Tax-Advantaged Higher Education
Savings Provisions
Education Savings Bonds
Working in chronological order by date of enactment, we start with so-called
Education Savings Bonds (ESBs). The program became effective in 1990 pursuant
to Section 6009 of the Technical and Miscellaneous Revenue Act of 1988 (P.L. 100-
647), which created a new Section 135 in the IRC. It applies to otherwise eligible
owners of Series EE bonds issued after December 31, 1989 and Series I bonds. Bond
owners are not required to indicate at the time the bond is purchased that the
proceeds will be used for educational purposes.

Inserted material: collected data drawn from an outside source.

Simulation summary

Pt₃NiS₈ [R3̄m], (101̄0)-plane biaxial strain: +2.4%, cell clamped out of plane by r2SCAN+D3(BJ) -> ΔE vs. the undeformed cell 7.767 meV per atom, mean in-plane stress (negative in compression) 2.706 GPa
Rb₂Al₂BiAsH₂ [Pm], -2.4% [010] uniaxial strain by DFT-PBEsol -> ΔE vs. the undeformed cell 2.589 meV per atom, stress along the uniaxial loading direction (positive for tension) -1.335 GPa
Nb₂TiMo [P4/mmm], -0.5% [001] uniaxial strain by CHGNet 0.3.0 (machine-learned potential) -> ΔE vs. the undeformed cell 0.090 meV per atom, stress along the uniaxial loading direction (positive for tension) -0.328 GPa
Sn7S2Se2Te3 [R-3m], -2.4% biaxial strain in the (0001) plane by DFT (r2SCAN) -> ΔE vs. the undeformed cell 7.475 meV per atom, mean in-plane stress (negative in compression) -1.766 GPa
B2 NiMn [Pm-3m], +1% biaxial strain in the (001) plane, other dimensions held by MACE-MPA-0 (machine-learned potential) -> ΔE vs. the undeformed cell 2.599 meV per atom, mean in-plane stress (negative in compression) 3.234 GPa
bismuth tungsten oxide [Aea2], under biaxial strain of +1% in the (100) plane by MACE-MPA-0 (machine-learned potential) -> ΔE vs. the undeformed cell 1.061 meV per atom, mean in-plane stress (negative in compression) 1.115 GPa
ZrTa5B6 [C2/m], -2% biaxial strain in the (001) plane by PET-MAD-S 1.6 (machine-learned potential) -> ΔE vs. the undeformed cell 15.20 meV per atom, mean in-plane stress (negative in compression) -10.06 GPa
beta-MoB [Cmcm], -1.6% uniaxial strain along [010] by PET-MAD-S 1.6 (machine-learned potential) -> ΔE vs. the undeformed cell 2.718 meV per atom, stress along the uniaxial loading direction (positive for tension) -5.479 GPa
chalcopyrite silver aluminium diselenide, under biaxial strain of +1% in the (001) plane by SevenNet-l3i5 (machine-learned potential) -> ΔE vs. the undeformed cell 0.741 meV per atom, mean in-plane stress (negative in compression) 0.468 GPa
WGeO₄ [Pnna], (001)-plane biaxial strain: +2%, cell clamped out of plane by DFT-PBEsol -> ΔE vs. the undeformed cell 6.070 meV per atom, mean in-plane stress (negative in compression) 3.900 GPa
Sn₂TiO₄ [P4₂/mbc], (001)-plane biaxial strain: +4.5%, cell clamped out of plane by PET-OMat-S (machine-learned potential) -> ΔE vs. the undeformed cell 18.51 meV per atom, mean in-plane stress (negative in compression) 4.672 GPa
AlInB₈P₆Sb₄ [Pm], -2% [010] uniaxial strain by DFT-PBEsol -> ΔE vs. the undeformed cell 3.870 meV per atom, stress along the uniaxial loading direction (positive for tension) -3.548 GPa
In₂GaS [Cmcm], (010)-plane biaxial strain: -3%, cell clamped out of plane by DFT-PBEsol (remark: doubtful) -> ΔE vs. the undeformed cell 16.32 meV per atom
TiCu₂Al [P6₃/mmc], (0001)-plane biaxial strain: +1.5%, cell clamped out of plane by PET-OMat-S (machine-learned potential) -> ΔE vs. the undeformed cell 6.120 meV per atom, mean in-plane stress (negative in compression) 4.452 GPa
Ca₄GeTe₂S₃ [C2], -2.4% strain along [100], no Poisson relaxation by SevenNet-l3i5 (machine-learned potential) -> ΔE vs. the undeformed cell 4.243 meV per atom, stress along the uniaxial loading direction (positive for tension) -2.162 GPa
Bi8O8Te3S [P4/mmm], +4.5% shear strain between [110] and [001] by DFT (r2SCAN) -> ΔE vs. the undeformed cell 1.516 meV per atom, stress in shear 0.692 GPa
TiNbNi2Zn2 [P-3m1], +1.5% biaxial strain in the (0001) plane by SevenNet-l3i5 (machine-learned potential) -> ΔE vs. the undeformed cell 5.360 meV per atom, mean in-plane stress (negative in compression) 4.119 GPa
Sn₈S₄SeTe₃ [C2/m], -1% [001] uniaxial strain by MACE-MPA-0 (machine-learned potential) -> ΔE vs. the undeformed cell 0.307 meV per atom, stress along the uniaxial loading direction (positive for tension) -0.343 GPa
Ga₄Al₄Se₇S [P3m1], under biaxial strain of +1.5% in the (0001) plane by PET-MAD-S 1.6+D3(BJ) (machine-learned potential) -> ΔE vs. the undeformed cell 4.035 meV per atom, mean in-plane stress (negative in compression) 1.735 GPa
CrSi [P213], -1.5% biaxial strain in the (111) plane by DFT (r2SCAN) (remark: doubtful) -> ΔE vs. the undeformed cell 7.677 meV per atom
Sr₂VGeO₆ [Fm3̄m], +2.25% shear, axes [001] and [110] by PET-OMat-S (machine-learned potential) -> ΔE vs. the undeformed cell 1.680 meV per atom, stress in shear 2.430 GPa
In3Ga4P3Sb4 [R3m], +2.25% uniaxial strain along [0001], other dimensions held by PET-MAD-S 1.6 (machine-learned potential) -> ΔE vs. the undeformed cell 4.691 meV per atom, stress along the uniaxial loading direction (positive for tension) 2.394 GPa
CoPtNi [P3m1], (112̄0)-plane biaxial strain: +3%, cell clamped out of plane by DFT-PBEsol (remark: doubtful) -> ΔE vs. the undeformed cell 35.68 meV per atom
Ta2TiSi3C6 [P3m1], +3% biaxial strain in the (11-20) plane by DFT-PBEsol -> ΔE vs. the undeformed cell 26.98 meV per atom, mean in-plane stress (negative in compression) 11.86 GPa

Calculated properties

## dissociative electron capture by gaseous HfClBr3 to give HfClBr2 + Br⁻
PBE0-D3(BJ)//ωB97X-D3(BJ) results
remark: not checked against measurements
thermochemical threshold energy at 0 K: 1.25 eV

## monoclinic (P21/c) Hf0.5Zr0.5O2 with Ga on 6.25% of the cation sites and compensating vacancies on 1.56% of the O sites, clamped to the polar phase's (001) plane at +3% biaxial strain, in its own lowest orientation, one quasi-random Hf15Zr15Ga2O63 cell
r2SCAN+rVV10 results
remark: not checked against measurements
theoretical band gap (counting any defect levels): 4.27 eV

## trigonal LiNbO3, Mg atom occupying a Li lattice site
DD-RSH-CAM results
remark: this method missed its lab check on levels
emission width at 300 K (hole capture at charge 0): 0.69 eV

## interstitial hydrogen in amorphous indium gallium zinc oxide (In:Ga:Zn = 2:1:1), 171-atom cell, configuration 3
DFT (r2SCAN) results
remark: a learned potential made the glass; not checked against measurements; the RPA puts such levels lower in energy
transition level below conduction band (+1/-1, between each charge's most stable site, counting only the hydride at -1): -1.26 eV
transition level below conduction band (+1/-1, between each charge's most stable site): -1.10 eV

## NH3* dissociation to NH2* and H* on the Mo(110) surface at a Cp precoverage of 1.7 nm⁻², lateral cell area: 1.75 nm²
rev-vdW-DF2 results
remark: this method missed its lab check on clean surfaces' barriers; the clean surface's cell may differ in width
energy of the transition state less that on the clean surface, both relative to the gas: 0.19 eV

## a-InGaZnO4 (cooling rate 3 K/ps), O atom (bonded to 1 In, 1 Ga and 1 Zn; 3.03 Å from the defect) at an O vacancy holding one H (charge -1; as H on metal; the missing O was bonded to 1 In, 1 Ga and 2 Zn; nearest metals Ga at 1.7 Å, Zn at 1.9 Å, In at 2.4 Å, Zn at 2.5 Å and Ga at 3.5 Å)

Taxpayers who apply the principal and interest of these bonds toward qualified
higher education expenses (QHEEs) in the same year in which the bonds are
redeemed may be eligible to exclude all or part of the interest earned from their
income for federal tax purposes. Ordinarily, the interest would be subject to federal
income tax at the applicable marginal tax rate for individuals with tax liabilities not
fully offset by their personal/dependency exemptions, deductions, and credits. For
example, families with income tax liabilities who are in the 15% tax bracket would
pay $75 in taxes on interest of $500 (0.15 x $500) which is recognized when the
5 For further information, see CRS Report RS21870, Education Tax Benefits: Are They
Permanent or Temporary?, by Linda Levine.
6 For background on this reauthorization, see CRS Report RL33040, The Higher Education
Act: Reauthorization Status and Issues, by Adam Stoll.
7 For an individual family, its savings may reduce its eligibility for need-based federal aid.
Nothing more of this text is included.